Qualcomm on 'Collision Course' with Intel
Behind the hoopla over the debut of Google's (GOOG) Nexus One is a quiet triumph for Qualcomm. (QCOM) That the San Diego company's chips are powering the smartphone is a sign of its continuing success in the mobile phone market. It's also a sign that Intel should watch its back.
Qualcomm is already the world's largest maker of cell-phone chips. But it's upping its dominance of that market just as Intel is making a foray into mobile phones. Later this year, Intel plans to release a smartphone processor called Moorestown, part of its Atom line of chips.

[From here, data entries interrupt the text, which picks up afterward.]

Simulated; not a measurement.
{"formula": "Sc2Zn3In3", "space_group": "Pmmm", "property": "orbital make-up of the electronic states", "method": {"name": "r²SCAN, with Löwdin's projections of the states", "program": "our DFT code", "known_error": "In our tests on 61 crystals, our DFT code and VASP agreed within 0.05 eV on a centre and 1 point on a share nine times in ten, but another choice of orbitals often changes a share by 10 to 60% of itself, and typically moves a centre by 0.1 eV, or by 0.3 for an early metal's d and 0.7 for a metal's p."}, "notes": ["Our DFT code projects the states on free atoms' orbitals, made orthogonal by Löwdin's method, and our own script averages over energy, so counts and shares are approximate.", "A shell's centre is the mean energy of the middle 80% of its filled states, over all its element's atoms, and its marks are the means around their 10% and 90% points. Its count includes its share of the bonds, so a formally empty shell has one too.", "In our tests against measurement (in arXiv:1505.05245 and arXiv:2007.11150), r²SCAN put the d states of Zn and Cd 1.6 to 3.2 eV too high.", "Energies are from the Fermi level, and states are counted down to −17 eV. A shell may have gaps between its marks, so its centre is a mean and needn't be a level. Weight in a distant band can pull a mark far out, and the centre too.", "Densities of states are of both spins, and are converged to about 5%, except beside narrow peaks and in dips. Those at the Fermi level are averaged over about 0.1 eV, so beside a steep edge they take in its tail.", "The rest of the states lies in shells that aren't named, such as most elements' outer s, or in no orbital, as between the atoms. Most metals' empty p shells aren't projected on, so their neighbours' counts and shares take in part of that weight.", "The d shell of Sc is wide enough to take in part of the neighbours' states, so its weight in the filled states and at the Fermi level can be too high.", "These states are calculated without spin–orbit coupling, which would split In 5p."], "structure": {"cell": {"a": 4.255, "b": 4.28, "c": 8.476}, "sites": [["Sc", "2q", 0, 0, 0.244], ["Zn", "1b", 0.5, 0, 0], ["Zn", "2t", 0.5, 0.5, 0.2366], ["In", "1d", 0.5, 0, 0.5], ["In", "1e", 0, 0.5, 0], ["In", "1g", 0, 0.5, 0.5]], "relaxed_in": "r²SCAN", "starting_structure": "a calculated one from the Alexandria database"}, "values": {"filled_shells": {"Sc 3d": {"electrons_per_atom": 2.2, "centre_eV": -1.48, "lower_mark_eV": -5.1, "upper_mark_eV": -0.2}, "Zn 3d": {"electrons_per_atom": 10.0, "centre_eV": -7.29, "lower_mark_eV": -7.5, "upper_mark_eV": -7.0}, "In 5s": {"electrons_per_atom": 1.3, "centre_eV": -5.79, "lower_mark_eV": -8.7, "upper_mark_eV": -2.2}, "In 5p": {"electrons_per_atom": 2.7, "centre_eV": -3.03, "lower_mark_eV": -7.1, "upper_mark_eV": -0.6}}, "states_at_the_fermi_level_per_eV_per_atom": 0.42, "mean_states_per_eV_per_atom_in_ranges_from_the_fermi_level": {"−1.5 to 0 eV": 0.53, "−0.3 to 0 eV": 0.52, "0 to 0.3 eV": 0.36, "0 to 1.5 eV": 0.33}, "shares_at_the_fermi_level_percent": {"Sc 3d": 56, "In 5p": 24, "In 5s": 2, "Zn 3d": 1, "the rest": 17}, "states_at_the_fermi_level_per_eV_per_atom_of_its_element": {"Sc 3d": 0.94, "Zn 3d": 0.01, "In 5s": 0.022, "In 5p": 0.27}}, "ground_state": {"method": "r²SCAN", "program": "our DFT code", "energy_above_hull_meV_per_atom": 26, "magnetic_order": "none"}, "notes_on_the_results": {"notes": ["Within 1.5 eV of the Fermi level the density of states, per eV and atom and averaged over about 0.1 eV, is highest (0.60) at −0.80 eV. Within 1.5 eV of the Fermi level it is lowest (0.30) at +1.30 eV."]}, "run_times": {"this_property": ["Our DFT code, r²SCAN single point with density of states (8 atoms, 320 k-points, 1,920-point k-mesh for the density of states): 23 s on 16 vCPUs (AMD EPYC)."]}}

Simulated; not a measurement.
{"formula": "CrNbO4", "space_group": "Pbcn", "property": "band gap", "method": {"name": "HSE06, without phonons or spin–orbit coupling", "program": "dft", "known_error": "In our tests on 44 magnetic insulators of 3d metals, HSE06 missed the measured gap, mostly an edge of absorption, by 0.7 eV on average, and was usually too wide."}, "notes": ["The least direct gap is taken within one spin.", "HSE06's band edges were sought on its k-mesh, at points where the ground state's bands lie at or near their edges, and where its own levels pointed to a narrower gap. So a place that symmetry doesn't fix is usually taken from those bands, and is only rough.", "Excitations within a partly filled d shell can absorb light far below this gap.", "Coordinates of k are in the reciprocal axes of the conventional cell.", "The remaining notes are on the crystal's structure and ground state.", "r²SCAN+U can choose the wrong magnetic order, or give one to a crystal that really has none."], "structure": {"cell": {"a": 4.659, "b": 5.579, "c": 9.946}, "sites": [["Cr", "4a", 0, 0, 0], ["Nb", "4c", 0, 0.3449, 0.25], ["O", "8d", 0.2172, 0.2689, 0.0867], ["O", "8d", 0.2232, 0.0394, 0.3338]], "relaxed_in": "r²SCAN+U (U = 1 eV on Cr)", "starting_structure": "a calculated one from the Alexandria database"}, "values": {"band_gap_eV": 3.52, "gap_type": "indirect", "valence_top_at": "Γ", "conduction_bottom_at": "near k = (0.36, 0.42, 0.25)", "least_direct_gap_eV": 3.64, "least_direct_gap_at": "Γ", "sizes_of_the_largest_moments_within_atomic_spheres_μB": {"Cr": 2.46}}, "measured": ["Measured on CrNbO4 (alloy, P42/mnm): band gap 2.39 eV (UV-vis diffuse reflectance)."], "ground_state": {"method": "r²SCAN+U", "program": "dft", "energy_above_hull_meV_per_atom": 0, "band_gap_eV": 2.16, "magnetic_order": "ferromagnetic"}, "notes_on_the_results": {"notes": ["Both edges belong to the majority spin."]}, "run_times": {"this_property": ["HSE06 single point with band energies (24 atoms, 32 k-points, bands at 4 k-points, spin-polarised): 2.3 min on 16 vCPUs (Intel Xeon)."]}}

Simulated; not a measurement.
{"formula": "Ti2FeAl", "space_group": "P4/mmm", "property": "Bader charges", "method": {"name": "r²SCAN, with Bader's analysis of the density", "program": "our DFT code", "known_error": "In our tests on over 100 crystals, our DFT code's and VASP's mean charges of an element differed by 0.01 e in the median, and by about 0.3 e at most, in perchlorates, where our DFT code's match a calculation with all the electrons."}, "notes": ["A Bader charge is not an oxidation state: in a salt it's usually smaller, and in an alloy it also counts how the atoms share the space.", "Our own script averages the atoms' charges, and gives any maximum of the density on a bond between two like atoms of a non-metal or metalloid to those atoms.", "Electrons between the atoms, as in an electride, count as an atom's unless the density has a maximum there.", "The remaining notes are on the crystal's structure and ground state.", "r²SCAN puts the magnetic metals Cr, Fe and Co too low in energy beside many of their compounds, so one that has been made can seem unstable, most of all where that element is among its competing phases.", "r²SCAN can give a metal moments that are too large, or that the real one lacks, and can choose the wrong order."], "caution": "The crystal's structure or ground state is in some doubt; see the notes after the results.", "structure": {"cell": {"a": 3.118, "c": 6.108}, "sites": [["Ti", "2g", 0, 0, 0.2264], ["Fe", "1c", 0.5, 0.5, 0], ["Al", "1d", 0.5, 0.5, 0.5]], "relaxed_in": "r²SCAN", "starting_structure": "a calculated one from the Alexandria database"}, "values": {"mean_charges_e": {"Ti": 1.06, "Fe": -1.3, "Al": -0.82}, "mean_basin_volumes_Å3": {"Ti": 11.3, "Fe": 17.6, "Al": 19.2}}, "ground_state": {"method": "r²SCAN", "program": "our DFT code", "energy_above_hull_meV_per_atom": 21, "magnetic_order": "ferrimagnetic", "kind_of_order_is_decided_in_this_method": false}, "notes_on_the_results": {"notes": ["The remaining notes are on the crystal's structure and ground state.", "The magnetic order is undecided, since the lowest states are too close to rank with confidence."]}, "run_times": {"this_property": ["Our DFT code, r²SCAN single point with Bader charges (4 atoms, 3,600 k-points, spin-polarised): 39 s on 4 vCPUs (AMD EPYC)."]}}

Even as Intel (INTC) tries to catch up in the mobile phone market, Qualcomm is attacking on other fronts. While Intel has been busy serving traditional PC markets, Qualcomm has begun targeting the many new smaller computers now tempting consumers, including smartbooks and netbooks. Qualcomm's chips are under the hood of new machines from Hewlett-Packard (HPQ) and Lenovo (LNVY). "Intel and Qualcomm are on a collision course," says Flint Pulskamp, an analyst at research firm IDC.
Both companies are looking to regain momentum after revenue declines during the recession. Qualcomm's revenues dropped 7% for the fiscal year ending in September, to $10.4 billion, while Intel's revenues are expected to slide 8% for 2009, to $34.7 billion, according to consensus estimates from Bloomberg.
Intel spokesman Bill Calder says the company sees robust demand for its Atom chips, which are designed for use in scaled-down computers and mobile devices. "We've shipped well in excess of 40 million Atom chips in netbooks and have over 80 design wins from every major [equipment maker]," he says.
Qualcomm's big bet is on Snapdragon, the chip in the Nexus One. The company predicts that the chip eventually will be used in more than 40 devices made by 17 manufacturers. "Over the last two or three years, the partners that we deal with are new," says Steve Mollenkopf, a Qualcomm executive vice-president. "It used to be the phone guys. Now it's consumer electronics and phone guys."
In the first half of the year, Qualcomm plans to introduce faster versions of Snapdragon, almost closing the performance gap with some Intel processors. Analysts think that Apple, which now uses Samsung chips in its iPhone, may also begin using Qualcomm chips in some devices. "The last smartphone holdout, Apple, will embrace [Qualcomm] this year," wrote Brian Modoff of Deutsche Bank in a Jan. 7 report.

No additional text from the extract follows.